» **Problem to work on**:
Restate word for word the line containing "wurtzite InAs, -1.6%" and each line that follows it, through the last line below, and nothing else.
─── Dataset content
DFT results

wurtzite GaN (P6_3mc), complex of a P dopant on a N site and an interstitial H atom, in its lowest form at each charge by DD-r2SCAN (remark: not checked against measurements) -> min eig(Pij), elastic dipole tensor, q = +1, EF − E_VBM = 0 (positive for expansion) 21.2 eV, middle of the three eigenvalues of the elastic dipole P, charge state q = +1, Fermi level pinned at the VBM, P > 0 for expansion 26.2 eV, highest principal component of the elastic dipole tensor, P_max (charge state +1, Fermi level at the valence band maximum, positive for expansion of the host) 31.5 eV
HfO2 (Pca21), Al on Hf's site next to F on O's site, in its lowest form at each charge by HSE06 (remark: not checked against measurements) -> algebraically smallest eigenvalue of Pij, the elastic dipole tensor, in the 0 charge state (positive if the crystal expands) -7.4 eV, intermediate eigenvalue of the elastic dipole tensor in charge state 0 (positive for lattice expansion) -3.2 eV, maximum eigenvalue of the elastic dipole tensor Pij for q = 0 (positive = expansive) 3.3 eV
wurtzite AlN (P6_3mc), complex of a Mg dopant on an Al site and a Si dopant on an Al site, in its lowest form at each charge by DD-r2SCAN (remark: not checked against measurements) -> min eig(Pij), elastic dipole tensor, q = +1, EF − E_VBM = 0 (positive for expansion) 0.6 eV, middle of the three eigenvalues of the elastic dipole P, charge state q = +1, Fermi level pinned at the VBM, P > 0 for expansion 2.1 eV, highest principal component of the elastic dipole tensor, P_max (charge state +1, Fermi level at the valence band maximum, positive for expansion of the host) 4.5 eV
3C-SiC (F-43m), Mn dopant on a Si site, in its lowest form at each charge by HSE06 (remark: not checked against measurements) -> algebraically smallest eigenvalue of Pij, the elastic dipole tensor, in the 0 charge state (positive if the crystal expands) 1.9 eV, intermediate eigenvalue of the elastic dipole tensor in charge state 0 (positive for lattice expansion) 1.9 eV, maximum eigenvalue of the elastic dipole tensor Pij for q = 0 (positive = expansive) 9.4 eV
Si-I, interstitial Au atom, in the lowest form on its migration path by HSE06 (remark: the same calculation in r2SCAN missed its lab check) -> min eig(Pij), elastic dipole tensor, q = +1, EF − E_VBM = 0 (positive for expansion) 8.8 eV, middle of the three eigenvalues of the elastic dipole P, charge state q = +1, Fermi level pinned at the VBM, P > 0 for expansion 12.4 eV, highest principal component of the elastic dipole tensor, P_max (charge state +1, Fermi level at the valence band maximum, positive for expansion of the host) 12.4 eV
bixbyite In2O3 (Ia-3), complex of a Fe dopant on an In site and a vacant In site, in the lowest form on its migration path by PBEsol (remark: a rival form or path lies close; the supercell may bias an open shell's anisotropy; not checked against measurements) -> min eig(Pij), elastic dipole tensor, q = -3, EF − E_VBM = 0 (positive for expansion) -1.1 eV, middle of the three eigenvalues of the elastic dipole P, charge state q = -3, Fermi level pinned at the VBM, P > 0 for expansion -0.6 eV, highest principal component of the elastic dipole tensor, P_max (charge state -3, Fermi level at the valence band maximum, positive for expansion of the host) 4.1 eV
beta-Ga2O3, complex of a Li dopant on a Ga site and a Li dopant on a Ga site, in its lowest form at each charge by HSE06 (remark: the supercell may bias an open shell's anisotropy; not checked against measurements) -> min eig(Pij), elastic dipole tensor, q = -1, EF − E_VBM = 0 (positive for expansion) -3.2 eV, middle of the three eigenvalues of the elastic dipole P, charge state q = -1, Fermi level pinned at the VBM, P > 0 for expansion 5.0 eV, highest principal component of the elastic dipole tensor, P_max (charge state -1, Fermi level at the valence band maximum, positive for expansion of the host) 15.5 eV
β-Si3N4 (P63/m), Pb on Si's site, in its lowest form at each charge by HSE06 (remark: not checked against measurements) -> algebraically smallest eigenvalue of Pij, the elastic dipole tensor, in the 0 charge state (positive if the crystal expands) 20.4 eV, intermediate eigenvalue of the elastic dipole tensor in charge state 0 (positive for lattice expansion) 24.5 eV, maximum eigenvalue of the elastic dipole tensor Pij for q = 0 (positive = expansive) 25.2 eV
HfZrO4 (Pc), Al on Hf's site next to interstitial H, an ordered alloy, in its lowest form at each charge by DD-r2SCAN (remark: not checked against measurements) -> min eig(Pij), elastic dipole tensor, q = -2, EF − E_VBM = 0 (positive for expansion) -3.6 eV, middle of the three eigenvalues of the elastic dipole P, charge state q = -2, Fermi level pinned at the VBM, P > 0 for expansion -1.3 eV, highest principal component of the elastic dipole tensor, P_max (charge state -2, Fermi level at the valence band maximum, positive for expansion of the host) 11.0 eV
monoclinic ZrO2, Zn dopant on a Zr site, in its lowest form at each charge by HSE06 (remark: not checked against measurements) -> min eig(Pij), elastic dipole tensor, q = -2, EF − E_VBM = 0 (positive for expansion) -2.1 eV, middle of the three eigenvalues of the elastic dipole P, charge state q = -2, Fermi level pinned at the VBM, P > 0 for expansion -0.8 eV, highest principal component of the elastic dipole tensor, P_max (charge state -2, Fermi level at the valence band maximum, positive for expansion of the host) 7.3 eV
α-Al2O3 (R-3c), Cr dopant on an Al site, in its lowest form at each charge by HSE06 (remark: the supercell may bias an open shell's anisotropy; not checked against measurements) -> min eig(Pij), elastic dipole tensor, q = +1, EF − E_VBM = 0 (positive for expansion) 0.2 eV, middle of the three eigenvalues of the elastic dipole P, charge state q = +1, Fermi level pinned at the VBM, P > 0 for expansion 0.2 eV, highest principal component of the elastic dipole tensor, P_max (charge state +1, Fermi level at the valence band maximum, positive for expansion of the host) 8.1 eV
low quartz (SiO2), interstitial K atom, in its lowest form at each charge by DD-r2SCAN (remark: depends on the cell's size; not checked against measurements) -> min eig(Pij), elastic dipole tensor, q = +1, EF − E_VBM = 0 (positive for expansion) 4.7 eV, middle of the three eigenvalues of the elastic dipole P, charge state q = +1, Fermi level pinned at the VBM, P > 0 for expansion 4.9 eV, highest principal component of the elastic dipole tensor, P_max (charge state +1, Fermi level at the valence band maximum, positive for expansion of the host) 11.5 eV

First-principles data

Sn5C2Si3 in R3m by PBEsol (remark: without LO-TO splitting) → highest Γ-point phonon frequency 653 cm-1
SrCoF₆ in R3̄m, +2.25% uniaxial strain along [1-100] by r2SCAN (remark: without LO-TO splitting) → highest Γ-point phonon frequency 582 cm-1
SrMgAgSn2 in I-4m2, -1.5% uniaxial strain along [001] by SevenNet-l3i5 (machine-learned potential) (remark: without LO-TO splitting) → highest Γ-point phonon frequency 206 cm-1
Nb₅Ga in P2/m by PBEsol (remark: doubtful: it relaxed to a cell whose proportions differ from the given one's by over 8%; without LO-TO splitting) → highest Γ-point phonon frequency 242 cm-1
InSiTe₃ in P3̄1m, +0.8% biaxial strain in the (0001) plane by rVV10 (remark: without LO-TO splitting) → highest Γ-point phonon frequency 454 cm-1
InCu in P6₃/mmc, at 10 GPa by r2SCAN (remark: without LO-TO splitting) → highest Γ-point phonon frequency 292 cm-1
MnP-type PtGe, +3% biaxial strain in the (001) plane, other dimensions held by r2SCAN (remark: without LO-TO splitting) → highest Γ-point phonon frequency 235 cm-1
CmPt2 in Fd-3m by r2SCAN (remark: without LO-TO splitting) → highest Γ-point phonon frequency 219 cm-1
PtAuAg₂ in R3m by MACE-MPA-0 (machine-learned potential) (remark: without LO-TO splitting) → highest Γ-point phonon frequency 151 cm-1
Zn4HgS5 in R3m by PET-MAD-S 1.6 (machine-learned potential) (remark: without LO-TO splitting) → highest Γ-point phonon frequency 335 cm-1
Zn₅Se₄Te in I4̄m2 by PBEsol (remark: without LO-TO splitting) → highest Γ-point phonon frequency 233 cm-1
VP₄ in C2/m by PBEsol (remark: without LO-TO splitting) → highest Γ-point phonon frequency 498 cm-1
Hg₅Se₄Te in R3m, -2.4% uniaxial strain along [0001] by Stillinger-Weber (force field) (remark: without LO-TO splitting) → highest Γ-point phonon frequency 215 cm-1
Mg₃ZnCd in Imm2, at 1.5 GPa by PBEsol (remark: without LO-TO splitting) → highest Γ-point phonon frequency 290 cm-1
NbSiSb in P4/nmm by optB88-vdW (remark: without LO-TO splitting) → highest Γ-point phonon frequency 361 cm-1
Ba₃CaFe₂S₉ in P3m1 by PBEsol (remark: not the ground state; without LO-TO splitting) → highest Γ-point phonon frequency 398 cm-1
LaFeCo₂ in R3̄m by PBEsol (remark: without LO-TO splitting) → highest Γ-point phonon frequency 270 cm-1
Cs2K2Mg4SbAs3 in I4mm, +1.5% biaxial strain in the (001) plane by HSE06 (remark: without LO-TO splitting) → highest Γ-point phonon frequency 302 cm-1
Ga4PAs2Sb in Pmm2 by LDA (remark: without LO-TO splitting) → highest Γ-point phonon frequency 357 cm-1
ZnPS3 in C2/m by PET-MAD-S 1.6+D3(BJ) (machine-learned potential) (remark: without LO-TO splitting) → highest Γ-point phonon frequency 545 cm-1 [experimental value: highest zone-centre phonon = 578 cm⁻¹ (at room temperature, by Raman spectroscopy, on a single crystal)]
Ni₂Ir in P6̄m2 by PBEsol (remark: without LO-TO splitting) → highest Γ-point phonon frequency 285 cm-1
MnFe₂Ni in I4/mmm by r2SCAN (remark: doubtful: it relaxed to a cell whose proportions differ from the given one's by over 8%; without LO-TO splitting) → highest Γ-point phonon frequency 303 cm-1
NaBO₂ in Cmc2₁ by HSE06 (remark: without LO-TO splitting) → highest Γ-point phonon frequency 1484 cm-1
Ca₂LaS₃ in P3̄m1 by r2SCAN (remark: without LO-TO splitting) → highest Γ-point phonon frequency 303 cm-1
YCu3Sb2 in P-3m1 by PET-OMAD-S (machine-learned potential) (remark: without LO-TO splitting) → highest Γ-point phonon frequency 187 cm-1
K₂TeS₂ in Cmc2₁ by PBEsol (remark: without LO-TO splitting) → highest Γ-point phonon frequency 311 cm-1
beta-Bi₂Ti₄O₁₁, -1% biaxial strain in the (001) plane by PET-OMat-S (machine-learned potential) (remark: without LO-TO splitting) → highest Γ-point phonon frequency 858 cm-1
wurtzite InAs, -1.6% uniaxial strain along [0001] by GFN1-xTB (tight binding) (remark: without LO-TO splitting) → highest Γ-point phonon frequency 236 cm-1 [experimental value: InAs (P63mc): highest zone-centre phonon = 217.2 cm⁻¹ (nanostructure, 78 K, Raman scattering)]
RbAuS in Cmcm, on the lattice of KAuS by r2SCAN (remark: without LO-TO splitting) → highest Γ-point phonon frequency 337 cm-1
Ag2ZnSn in Cmmm by r2SCAN (remark: without LO-TO splitting) → highest Γ-point phonon frequency 157 cm-1
GaAl₅SbAs₅ in P3m1, -1.5% biaxial strain in the (0001) plane by GFN1-xTB (tight binding) (remark: without LO-TO splitting) → highest Γ-point phonon frequency 414 cm-1
NiCuAl in Cmcm, +2.4% biaxial strain in the (010) plane, other dimensions held by r2SCAN (remark: without LO-TO splitting) → highest Γ-point phonon frequency 328 cm-1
──────
» **Answer**:
wurtzite InAs, -1.6% uniaxial strain along [0001] by GFN1-xTB (tight binding) (remark: without LO-TO splitting) → highest Γ-point phonon frequency 236 cm-1 [experimental value: InAs (P63mc): highest zone-centre phonon = 217.2 cm⁻¹ (nanostructure, 78 K, Raman scattering)]
RbAuS in Cmcm, on the lattice of KAuS by r2SCAN (remark: without LO-TO splitting) → highest Γ-point phonon frequency 337 cm-1
Ag2ZnSn in Cmmm by r2SCAN (remark: without LO-TO splitting) → highest Γ-point phonon frequency 157 cm-1
GaAl₅SbAs₅ in P3m1, -1.5% biaxial strain in the (0001) plane by GFN1-xTB (tight binding) (remark: without LO-TO splitting) → highest Γ-point phonon frequency 414 cm-1
NiCuAl in Cmcm, +2.4% biaxial strain in the (010) plane, other dimensions held by r2SCAN (remark: without LO-TO splitting) → highest Γ-point phonon frequency 328 cm-1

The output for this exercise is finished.